Many observers draw from this extended and disoriented polemic the conclusion that the cabinet is simply incapable of negotiating a withdrawal agreement for Brexit with the EU. Its solipsistic divisions are too deep, and the task with which it is confronted so intractable, that the UK is at serious risk of crashing out of the EU on 29th March 2019 without a transitional arrangement of any kind. More optimistic commentators recognize this risk but point to the overwhelming cross-party majority within the House of Commons that would react with horror to the prospect of a non-consensual British withdrawal. It would be surprising indeed if this majority among MPs were prepared to tolerate a disorderly and catastrophic Brexit as a result of governmental incompetence and self-absorption. It would be just as surprising if the Commons were prepared to tolerate radical amputation of the British economy from the European mainland by withdrawal from both the Customs Union and the European single market in ten or thirty months from now, as appears to be Mrs. Mays underlying intention. The Brexit tragicomedy has, however, always been full of surprises, usually unpleasant. There are at least two important minorities within the Commons well placed to thwart effective action by the majority of their Parliamentary colleagues to prevent a disorderly or economically disruptive Brexit.

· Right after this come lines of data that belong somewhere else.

Q: What does r²SCAN give for Zr$_3$PO in #161 (ordered, space group R3, 100% unlike pairs)?
A: The density of states within about 0.4 eV of the Fermi energy is 0.493 states/eV per atom and the E − E(R-3 order, 25% unlike pairs) is 36.54 meV per atom.

Q: What does PBEsol give for RuIrNi4Al2C in P4/mmm?
A: The density of states within about 0.4 eV of the Fermi energy is 0.640 states/eV per atom.

Q: What does r2SCAN-L give for Nb$_3$MoCu$_2$Al$_6$ in #156 (shear strain of +3% between the [11-20] and [0001] directions)?
A: The density of states within about 0.4 eV of the Fermi energy is 0.338 states/eV per atom.

Q: What does PBEsol give for MnFe$_4$Co$_{15}$ in #123?
A: The density of states within about 0.4 eV of the Fermi energy is 1.412 states/eV per atom, the DOS spin polarization near E$_F$ is -7.90 % and the maximum atom-resolved spin moment is 2.475 μB.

First-principles data

According to EAM (force field), Co4Pd3Cu in #71 has a bulk modulus K of 170 GPa.

According to rev-vdW-DF2, ZrTeS4 in #10 has a bulk modulus K of 34 GPa.

According to r2SCAN, Ni4SnSb in #99 has a bulk modulus K of 147 GPa.

At the r2SCAN+D3(BJ) level, C2N2O3 in Pnma shows a bulk modulus K of 10 GPa.

At the PET-MAD-S 1.6 (machine-learned potential) level, Pb7S5Se2 in #12 shows a bulk modulus K of 54 GPa.

At the PET-OMat-S (machine-learned potential) level, Sc4RhCo2Cd in #166 shows a bulk modulus K of 100 GPa.

According to MACE-MPA-0 (machine-learned potential), W2Nb2CN in P3m1 has a bulk modulus K of 283 GPa.

At the PBEsol level, Hf3VN in #221 shows a bulk modulus K of 177 GPa.

At the LDA level, VMnIrAu in #47 (remark: doubtful) shows a bulk modulus K of 240 GPa.

According to PBEsol, Ba3OS2 in #164 (ordered, space group P3m1, 17% unlike pairs) has a bulk modulus K of 53 GPa.

According to PET-OMat-S (machine-learned potential), TiTaIrRu5 in #25 (using the TiTaIrCo5 cell parameters) has a bulk modulus K of 555 GPa.

At the PBEsol level, Cr5Fe3 in #65 shows a bulk modulus K of 255 GPa.

According to MACE-MPA-0 (machine-learned potential), Ru3Mo3Ni2 in #99 (using the W3Mo3Ni2 cell parameters) has a bulk modulus K of 194 GPa.

According to r2SCAN, In2Al4As3Bi3 in #156 has a bulk modulus K of 52 GPa.

According to PBEsol, Sr2YScCu4Zn4 in #12 has a bulk modulus K of 58 GPa.

According to PBEsol, LiPtPd2 in P4/mmm (on the lattice of MgPtPd2) has a bulk modulus K of 114 GPa.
Simulation summary

According to DFT (LDA), ZrO2:Be (Pca2₁, 3.12% cation-site substitution, 1.56% of O sites vacant for charge balance) (biaxially strained (0%) (001) film, one Zr31BeO63 special quasi-random supercell, monodomain state, direction 1 the long axis and direction 3 the polar axis, with P measured from fluorite) (remark: not checked against measurements) has an elastic stiffness C44 of 79 GPa, an elastic stiffness C55 of 78 GPa and an elastic stiffness C66 of 114 GPa.

According to DFT (PBEsol), Hf0.5Zr0.5O2:Gd (Pca2₁, 12.5% cation-site substitution, 3.12% of O sites vacant for charge balance) (biaxially strained (-2%) (111) film, one Hf14Zr14Gd4O62 special quasi-random supercell, monodomain state, direction 1 the long axis and direction 3 the polar axis, with P measured from fluorite) (remark: not checked against measurements) has an elastic stiffness C44 of 72 GPa, an elastic stiffness C55 of 71 GPa and an elastic stiffness C66 of 98 GPa.

At the DFT (LDA) level, polar Pca2₁ ZrO2 with cation-site V and anion-site N fractions of 12.5% and 6.25% respectively (at zero stress, single quasirandom Zr28V4O60N4 supercell without domain walls, tensor axes: 1 long axis, 3 along P (P = 0 in fluorite)) (remark: not checked against measurements; a more distorted form of the stress-free polar phase is lower) shows an elastic stiffness C44 of 70 GPa, an elastic stiffness C55 of 35 GPa and an elastic stiffness C66 of 89 GPa.

At the hybrid DFT (HSE06) level, cation-codoped polar orthorhombic Hf0.5Zr0.5O2 containing Y (6.25% of cation sites) and Ta (6.25% of cation sites) (at zero stress, single quasirandom Hf14Zr14Y2Ta2O64 supercell without domain walls, tensor axes: 1 long axis, 3 along P (P = 0 in fluorite)) (remark: not checked against measurements) shows an elastic stiffness C44 of 92 GPa, an elastic stiffness C55 of 84 GPa and an elastic stiffness C66 of 125 GPa.

According to r2SCAN+rVV10, polar orthorhombic (Pca21) ZrO2 with Al on 3.12% of the cation sites, Ga on 3.12% of the cation sites and compensating vacancies on 1.56% of the O sites (stress-free, one quasi-random Zr30AlGaO63 cell, single domain, axis 1 the long one and 3 along the polarization as counted from fluorite) (remark: not checked against measurements) has an elastic stiffness C44 of 67 GPa, an elastic stiffness C55 of 54 GPa and an elastic stiffness C66 of 93 GPa.

According to hybrid DFT (HSE06), Ce-doped o-ZrO2 (Pca2₁) at 6.25% of the cation sites, with the dopants layered in successive adjacent cation planes perpendicular to b (0 GPa, relaxed Zr30Ce2O64 supercell, single domain, 1-axis on the long axis, 3-axis on the polarization vector as defined from cubic fluorite) (remark: not checked against measurements) has an elastic stiffness C44 of 87 GPa, an elastic stiffness C55 of 78 GPa and an elastic stiffness C66 of 115 GPa.

At the DFT (r2SCAN) level, polar orthorhombic (Pca21) Hf0.5Zr0.5O2 with Ce on 6.25% of the cation sites (biaxially strained (-1%) (001) film, one Hf15Zr15Ce2O64 special quasi-random supercell, monodomain state, direction 1 the long axis and direction 3 the polar axis, with P measured from fluorite) (remark: not checked against measurements) shows an elastic stiffness C44 of 90 GPa, an elastic stiffness C55 of 89 GPa and an elastic stiffness C66 of 131 GPa.

At the hybrid DFT (HSE06) level, polar Pca2₁ ZrO2 with cation-site La and anion-site F fractions of 3.12% and 1.56% respectively (at zero stress, single quasirandom Zr31LaO63F supercell without domain walls, tensor axes: 1 long axis, 3 along P (P = 0 in fluorite)) (remark: not checked against measurements) shows an elastic stiffness C44 of 87 GPa, an elastic stiffness C55 of 77 GPa and an elastic stiffness C66 of 115 GPa.

At the DFT (LDA) level, polar orthorhombic (Pca21) Hf0.5Zr0.5O2 with Tm on 18.8% of the cation sites and compensating vacancies on 4.69% of the O sites (stress-free, one quasi-random Hf13Zr13Tm6O61 cell, single domain, axis 1 the long one and 3 along the polarization as counted from fluorite) (remark: not checked against measurements; the polar phase is strongly distorted) shows an elastic stiffness C44 of 68 GPa, an elastic stiffness C55 of 59 GPa and an elastic stiffness C66 of 87 GPa.

At the DFT (r2SCAN) level, polar orthorhombic (Pca21) Hf0.5Zr0.5O2 with Mg on 3.12% of the cation sites and compensating vacancies on 1.56% of the O sites ((111) film at -2% biaxial strain, one quasi-random Zr16Hf15MgO63 cell, single domain, axis 1 the long one and 3 along the polarization as counted from fluorite) (remark: not checked against measurements) shows an elastic stiffness C44 of 87 GPa, an elastic stiffness C55 of 87 GPa and an elastic stiffness C66 of 124 GPa.

According to r2SCAN+rVV10, polar o-phase (Pca21) HfO2 containing uncompensated O vacancies at a site concentration of 1.56% (single-domain (111)-oriented film, 0% biaxial strain, Hf32O63 supercell, axis 1 along the long axis, axis 3 along the polarization referenced to fluorite) (remark: not checked against measurements) has an elastic stiffness C44 of 99 GPa, an elastic stiffness C55 of 100 GPa and an elastic stiffness C66 of 142 GPa.

At the DFT (r2SCAN) level, polar orthorhombic (space group No. 29) Hf0.5Zr0.5O2 with Ge on 6.25% of cation sites and uncompensated V_O on 3.12% of the O sublattice (at zero stress, single quasirandom Hf15Zr15Ge2O62 supercell without domain walls, tensor axes: 1 long axis, 3 along P (P = 0 in fluorite)) (remark: not checked against measurements) shows an elastic stiffness C44 of 83 GPa, an elastic stiffness C55 of 75 GPa and an elastic stiffness C66 of 102 GPa.

According to hybrid DFT (HSE06), polar orthorhombic (Pca21) Hf0.5Zr0.5O2 with Ti on 9.38% of the cation sites (at zero stress, single quasirandom Zr15Hf14Ti3O64 supercell without domain walls, tensor axes: 1 long axis, 3 along P (P = 0 in fluorite)) (remark: not checked against measurements) has an elastic stiffness C44 of 87 GPa, an elastic stiffness C55 of 64 GPa and an elastic stiffness C66 of 112 GPa.

At the DFT (r2SCAN) level, cation-codoped polar orthorhombic ZrO2 containing In (3.12% of cation sites) and Nb (3.12% of cation sites) (at zero stress, single quasirandom Zr30InNbO64 supercell without domain walls, tensor axes: 1 long axis, 3 along P (P = 0 in fluorite)) (remark: not checked against measurements) shows an elastic stiffness C44 of 84 GPa, an elastic stiffness C55 of 81 GPa and an elastic stiffness C66 of 118 GPa.

According to DFT (PBEsol), polar orthorhombic (Pca21) Hf0.5Zr0.5O2 with Ce on 9.38% of the cation sites (at zero stress, single quasirandom Zr15Hf14Ce3O64 supercell without domain walls, tensor axes: 1 long axis, 3 along P (P = 0 in fluorite)) (remark: not checked against measurements) has an elastic stiffness C44 of 81 GPa, an elastic stiffness C55 of 80 GPa and an elastic stiffness C66 of 115 GPa.

According to DFT (r2SCAN), polar orthorhombic (Pca21) ZrO2 with Ga on 6.25% of the cation sites and Nb on 6.25% of the cation sites (stress-free, one quasi-random Zr28Ga2Nb2O64 cell, single domain, axis 1 the long one and 3 along the polarization as counted from fluorite) (remark: not checked against measurements) has an elastic stiffness C44 of 77 GPa, an elastic stiffness C55 of 66 GPa and an elastic stiffness C66 of 103 GPa.

At the r2SCAN+rVV10 level, polar orthorhombic (Pca21) HfO2 with Sr on 3.12% of the cation sites and compensating vacancies on 1.56% of the O sites ((111) film at +1% biaxial strain, one quasi-random Hf31SrO63 cell, single domain, axis 1 the long one and 3 along the polarization as counted from fluorite) (remark: not checked against measurements) shows an elastic stiffness C44 of 91 GPa, an elastic stiffness C55 of 83 GPa and an elastic stiffness C66 of 120 GPa.

According to DFT (LDA), polar orthorhombic (Pca21) ZrO2 with Ti on 9.38% of the cation sites (at zero stress, single quasirandom Zr29Ti3O64 supercell without domain walls, tensor axes: 1 long axis, 3 along P (P = 0 in fluorite)) (remark: not checked against measurements) has an elastic stiffness C44 of 81 GPa, an elastic stiffness C55 of 82 GPa and an elastic stiffness C66 of 124 GPa.

According to hybrid DFT (HSE06), polar orthorhombic (Pca21) HfO2 with Fe on 12.5% of the cation sites and compensating vacancies on 3.12% of the O sites (stress-free, one quasi-random Hf28Fe4O62 cell, single domain, axis 1 the long one and 3 along the polarization as counted from fluorite) (remark: not checked against measurements) has an elastic stiffness C44 of 79 GPa, an elastic stiffness C55 of 56 GPa and an elastic stiffness C66 of 91 GPa.

According to DFT (LDA), HfO2:Al (Pca2₁, 6.25% cation-site substitution, 1.56% of O sites vacant for charge balance) (biaxially strained (-3%) (001) film, one Hf30Al2O63 special quasi-random supercell, monodomain state, direction 1 the long axis and direction 3 the polar axis, with P measured from fluorite) (remark: not checked against measurements) has an elastic stiffness C44 of 81 GPa, an elastic stiffness C55 of 88 GPa and an elastic stiffness C66 of 140 GPa.

At the DFT (r2SCAN) level, ZrO2:Gd (Pca2₁, 12.5% cation-site substitution, 3.12% of O sites vacant for charge balance) (biaxially strained (+2%) (111) film, one Zr28Gd4O62 special quasi-random supercell, monodomain state, direction 1 the long axis and direction 3 the polar axis, with P measured from fluorite) (remark: not checked against measurements; the polar phase is strongly distorted; a more distorted form of the stress-free polar phase is lower) shows an elastic stiffness C44 of 54 GPa, an elastic stiffness C55 of 23 GPa and an elastic stiffness C66 of 66 GPa.

According to DFT (r2SCAN), charge-compensated Al/Ge co-doped polar orthorhombic ZrO2 (Pca2_1) with Al on 6.25% and Ge on 3.12% of cation sites and vacancies on 1.56% of O sites (at zero stress, single quasirandom Zr29Al2GeO63 supercell without domain walls, tensor axes: 1 long axis, 3 along P (P = 0 in fluorite)) (remark: not checked against measurements; the polar phase is strongly distorted) has an elastic stiffness C44 of 69 GPa, an elastic stiffness C55 of 39 GPa and an elastic stiffness C66 of 74 GPa.

At the r2SCAN+rVV10 level, Hf0.5Zr0.5O2:Be (Pca2₁, 3.12% cation-site substitution, 1.56% of O sites vacant for charge balance) (at zero stress, single quasirandom Zr16Hf15BeO63 supercell without domain walls, tensor axes: 1 long axis, 3 along P (P = 0 in fluorite)) (remark: not checked against measurements) shows an elastic stiffness C44 of 86 GPa, an elastic stiffness C55 of 81 GPa and an elastic stiffness C66 of 117 GPa.

At the DFT (PBEsol) level, polar orthorhombic (Pca21) ZrO2 with Ba on 3.12% of the cation sites and compensating vacancies on 1.56% of the O sites ((001) film at 0% biaxial strain, one quasi-random Zr31BaO63 cell, single domain, axis 1 the long one and 3 along the polarization as counted from fluorite) (remark: not checked against measurements) shows an elastic stiffness C44 of 79 GPa, an elastic stiffness C55 of 78 GPa and an elastic stiffness C66 of 107 GPa.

They are the radical Eurosceptics on the Conservative side and the unconditional supporters of Mr. Corbyns leadership within the Labour Parliamentary Party.
The ERG cabal
Within the Conservative Parliamentary Party there is an important and well-organized minority, centred on the European Research Group, that has watched with growing unease the progress of the Brexit negotiations. They are unconvinced of the need for any further payments to be made into the European budget after March 2019 and view the proposed transition period until the end of 2020 with intense suspicion. Many of them accept that there will be some initial economic dislocation from British withdrawal but believe that any transitional disadvantages will be rapidly outweighed by greater opportunities for the UK as a globally competitive economic actor freed from the shackles of Brussels. The prospect of a non-consensual Brexit holds no terrors for this minority. Over the past twenty years, the most radical Eurosceptics within the Conservative Parliamentary Party, backed by most of the Party outside Westminster, has been able to exercise a veto over Tory European policy. Any attempts by the Prime Minister to move towards accommodation with the EU have rapidly run into the unbending opposition of the ERG. Its members now hope that if they can continue exercising this veto for just a very few more months, the UK will automatically leave the EU in March. They do not need to advocate specific alternative policies to those put forward by the Prime Minister. They simply need to continue their success in frustrating her initiatives.
and Corbyns inner circle
A parallel analysis exists in the Corbyn entourage. He and his closest advisers have never concealed their hostility to membership of the EU. They are happy to claim reinforcement for this fundamental hostility from specious arguments relating to the large number of votes cast for leave in many traditional Labour constituencies in the 2016 referendum. Moreover, an abrupt and damaging Brexit in 2019 might well accelerate the date of the next General Election, the central goal of all Mr. Corbyns political activity since last years election. Consciously or otherwise, he is following the Napoleonic doctrine of not interrupting an enemy when he (or she as now) is making a mistake. In a way probably not foreseen by the drafters of Article 50 of the Lisbon Treaty, the automaticity of that treaty creates perverse incentives for inaction for Mr. Corbyn as much as for the ERG. The existence of a majority of MPs opposed to hard Brexit is an undoubted fact. Their capacity to make their majority effective in the Commons is much less certain, given the tactical advantages of which the ERG and Mr. Corbyn dispose in their respective parties. As long as the present party landscape continues to dominate British politics, they will continue to enjoy these advantages.